Thank you for the phone calls last night, that showed the other side of the fence, and how bad it could really be.
Thank you for Tor, who tells me to smile, even if I don't feel like it.
I'm not going to try so hard for awhile. I need to realize I don't have control over everything.
Deranged Hermit
June 4th, 2004, 10:44 PM
Why does my father feel the need to make sure I know that he's disappointed in me? He's got a fun new life of his own. I'm 36 years old, and I've had enough of it. I'm glad my mom doesn't have to go through it anymore. I'm not going to either. This is the last time I let it get to me. Please give me the strength to follow through.
Nighthawk
June 5th, 2004, 01:32 PM
:hugz:
Earthy
June 5th, 2004, 01:48 PM
You will find the strength deep within.
there are only so many times you can be hurt before your spirit says, "enough".

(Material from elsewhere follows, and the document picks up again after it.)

Compound; Symmetry; Functional; ε(0)
RbB2NbO6; R-3; DFT (PBEsol); 12.1
sodium indium gallium selenide Na2InGaSe4; I-4, No. 82; DFT (PBEsol); 9.1
GaPOTeSe2; P1; r2SCAN meta-GGA; 8.8
PbSrSeO6; P312, No. 149; DFT (PBEsol); 12.9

Be strong..and know that you are worth more than that,and loved more than that.:hugz:
Deranged Hermit
June 26th, 2004, 11:24 PM
There are so many in so much pain. I feel so helpless and useless. There's nothing I can do. Even in my own tiny little world, I'm too fearful and worried all the time to be of much use. If there is cause to worry, help me figure it out so I can deal with it. If there isn't, help me to let it go...all of it, so I can have a life again.
Brynn
June 26th, 2004, 11:38 PM
:hugz:
Faery-Wings
June 27th, 2004, 07:51 AM
Mother, continue to lend your strength and healing to DH. Let her know that she is a strong woman and good mother. Let her know that she is not alone.
Nissala
June 27th, 2004, 10:09 AM
Mother, continue to lend your strength and healing to DH. Let her know that she is a strong woman and good mother. Let her know that she is not alone.
so be it :hugz:
Sleet
June 28th, 2004, 01:52 PM
Let her know that she is not alone.
Exhaustion (not just sleepiness, but I mean utter, complete emotional and physical drain) in parenting is extremely common - but it can make you feel so terrifyingly alone, because all you ever hear talked about in public is "Oh, aren't children wonderful?" And if people do mention the difficult side, it's as a joke.
I spent many a night wondering if I was some sort of freak, a horrible human being for barely having the physical, emotional, and spiritual energy to do the bare minimum required of a father. I didn't start to recover until I realized that lots of parents go through that.
You aren't alone. _Never_ forget that.